- Work to complete
Answer these from the forum thread about the cut command:
(a) According to steeldriver's comment, how many spaces come before "inet"?
(b) According to Kusalananda's comment, what does awk count as part of the first field by default?
(c) In the answer, what value of the field separator FS makes awk behave like cut?

━━━ Extracted text

5

I've no issue with this cut command.

wolf@linux:~$ echo ab cd ef
ab cd ef

wolf@linux:~$ echo ab cd ef | cut -d ' ' -f 1 ab

wolf@linux:~$ echo ab cd ef | cut -d ' ' -f 2 cd

However, when I try the same command with different input like this, I did not get the output as expected.

wolf@linux:~$ ip address show eth0 | grep 'inet '
    inet 10.10.10.10/24 brd 10.10.10.255 scope global dynamic eth0

wolf@linux:~$ ip address show eth0 | grep 'inet ' | cut -d ' ' -f 1

wolf@linux:~$ ip address show eth0 | grep 'inet ' | cut -d ' ' -f 2

What's wrong in the second example?

awk doesn't seems to have a problem with the same input, strange.

wolf@linux:~$ ip address show eth0 | awk '/inet / {print $1}'
inet

wolf@linux:~$ ip address show eth0 | awk '/inet / {print $2}' 10.10.10.10/24

Wolf
  • 1,631
  • 5
    ... there are 4 spaces before inet ...? – steeldriver Aug 27 '20 at 14:25
  • Thanks @steeldriver. But why does awk doesn't have this issue? It works with the first argument. – Wolf Aug 27 '20 at 14:30
  • 2
    @Wolf awk counts the first non-blank character as part of the first field, by default. – Kusalananda Aug 27 '20 at 14:36
  • 4
    About the fact that it's manipulating IP addresses: ip's JSON output is meant to be parsed. Along with the jq command you can do this in shell. Eg: ip -4 -json address show vboxnet0 | jq -j '.[] | .addr_info[] | .local, "/", .prefixlen, "\n"' – A.B Aug 27 '20 at 17:35
  • Alternatively, ip -4 -br a s eth0 | awk '{print $3}' – annahri Aug 28 '20 at 08:57
  • 1
    @A.B It seems that points are awarded for terseness, so ip -4 -j a ls vboxnet0 | jq -r '.[] | .addr_info[] | "\(.local)/\(.prefixlen)"' – u1686_grawity Aug 28 '20 at 12:11
  • @user1686 my jq foo is low, but i'm still learning (because of ip's JSON output). – A.B Aug 28 '20 at 12:33

3 Answers3

11

cut takes each and every delimiter as meaningful, even if there are consecutive spaces. This is unlike awk, which by default splits on whitespace, but takes multiple whitespace as only one delimiter, and ignore leading whitespace.

You could get awk to behave similarly by setting the field separator FS to [ ]:

$ ip add show lo | awk -F'[ ]' '$5 == "inet" {print $6}'
127.0.0.1/8

That has to be set like that, as a regexp, since a single space by itself in FS marks the default, special operation.

See, e.g. the GNU awk manual has to say on field separators.

━━━━━━
━━━ Data extract

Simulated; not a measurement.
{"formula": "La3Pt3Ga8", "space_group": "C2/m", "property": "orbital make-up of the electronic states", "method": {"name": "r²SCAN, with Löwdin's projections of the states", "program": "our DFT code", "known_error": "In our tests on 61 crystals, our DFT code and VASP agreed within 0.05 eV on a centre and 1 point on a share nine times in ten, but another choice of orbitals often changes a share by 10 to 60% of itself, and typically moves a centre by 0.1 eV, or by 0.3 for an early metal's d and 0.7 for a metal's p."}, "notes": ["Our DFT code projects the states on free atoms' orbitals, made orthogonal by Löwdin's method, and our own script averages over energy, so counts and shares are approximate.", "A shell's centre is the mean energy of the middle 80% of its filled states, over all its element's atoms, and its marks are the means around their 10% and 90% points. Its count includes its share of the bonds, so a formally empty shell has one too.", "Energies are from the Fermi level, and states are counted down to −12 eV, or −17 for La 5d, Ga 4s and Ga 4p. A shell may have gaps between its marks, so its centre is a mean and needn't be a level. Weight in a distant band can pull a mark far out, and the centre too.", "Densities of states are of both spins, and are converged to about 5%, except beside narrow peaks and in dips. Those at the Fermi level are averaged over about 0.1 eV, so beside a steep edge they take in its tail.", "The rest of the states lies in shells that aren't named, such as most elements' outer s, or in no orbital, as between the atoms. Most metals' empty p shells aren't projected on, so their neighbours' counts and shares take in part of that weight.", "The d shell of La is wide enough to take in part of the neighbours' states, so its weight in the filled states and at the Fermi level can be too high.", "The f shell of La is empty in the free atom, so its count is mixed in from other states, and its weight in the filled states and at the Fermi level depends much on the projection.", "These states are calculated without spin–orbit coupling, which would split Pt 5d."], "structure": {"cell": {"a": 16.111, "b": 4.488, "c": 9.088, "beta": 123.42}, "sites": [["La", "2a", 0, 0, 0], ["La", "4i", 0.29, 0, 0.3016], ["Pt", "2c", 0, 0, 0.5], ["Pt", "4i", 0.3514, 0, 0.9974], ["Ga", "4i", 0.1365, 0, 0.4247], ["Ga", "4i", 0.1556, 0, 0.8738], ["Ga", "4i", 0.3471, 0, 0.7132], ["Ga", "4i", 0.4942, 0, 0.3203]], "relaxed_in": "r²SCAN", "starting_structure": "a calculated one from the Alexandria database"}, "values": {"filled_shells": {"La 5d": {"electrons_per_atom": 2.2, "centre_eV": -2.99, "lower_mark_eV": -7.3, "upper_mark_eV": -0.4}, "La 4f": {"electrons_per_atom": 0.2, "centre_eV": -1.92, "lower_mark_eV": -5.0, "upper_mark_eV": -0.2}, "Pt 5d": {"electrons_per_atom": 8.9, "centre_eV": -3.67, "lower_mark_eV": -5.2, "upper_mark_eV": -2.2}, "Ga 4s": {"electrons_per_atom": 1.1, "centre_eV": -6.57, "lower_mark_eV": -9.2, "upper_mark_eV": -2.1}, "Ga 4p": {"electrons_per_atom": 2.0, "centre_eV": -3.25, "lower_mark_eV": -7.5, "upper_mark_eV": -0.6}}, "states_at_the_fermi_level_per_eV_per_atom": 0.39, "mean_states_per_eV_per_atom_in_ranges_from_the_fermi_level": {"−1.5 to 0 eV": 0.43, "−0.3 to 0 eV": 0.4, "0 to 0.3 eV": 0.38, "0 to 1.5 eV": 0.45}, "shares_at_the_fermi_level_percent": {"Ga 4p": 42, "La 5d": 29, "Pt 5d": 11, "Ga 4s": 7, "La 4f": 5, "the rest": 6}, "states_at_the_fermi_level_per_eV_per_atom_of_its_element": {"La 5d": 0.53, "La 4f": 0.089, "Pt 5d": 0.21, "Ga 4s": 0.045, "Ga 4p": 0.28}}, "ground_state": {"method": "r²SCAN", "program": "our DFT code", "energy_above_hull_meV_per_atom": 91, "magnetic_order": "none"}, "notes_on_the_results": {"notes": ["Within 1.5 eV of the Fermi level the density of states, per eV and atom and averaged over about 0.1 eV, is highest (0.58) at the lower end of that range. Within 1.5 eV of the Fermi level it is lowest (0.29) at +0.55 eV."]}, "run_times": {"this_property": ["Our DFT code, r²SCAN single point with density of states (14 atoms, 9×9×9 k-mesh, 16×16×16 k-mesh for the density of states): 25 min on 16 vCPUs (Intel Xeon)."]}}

━━━━━━

- Task output
(a) Four.
(b) The first non-blank character.
(c) [ ], set as a regexp.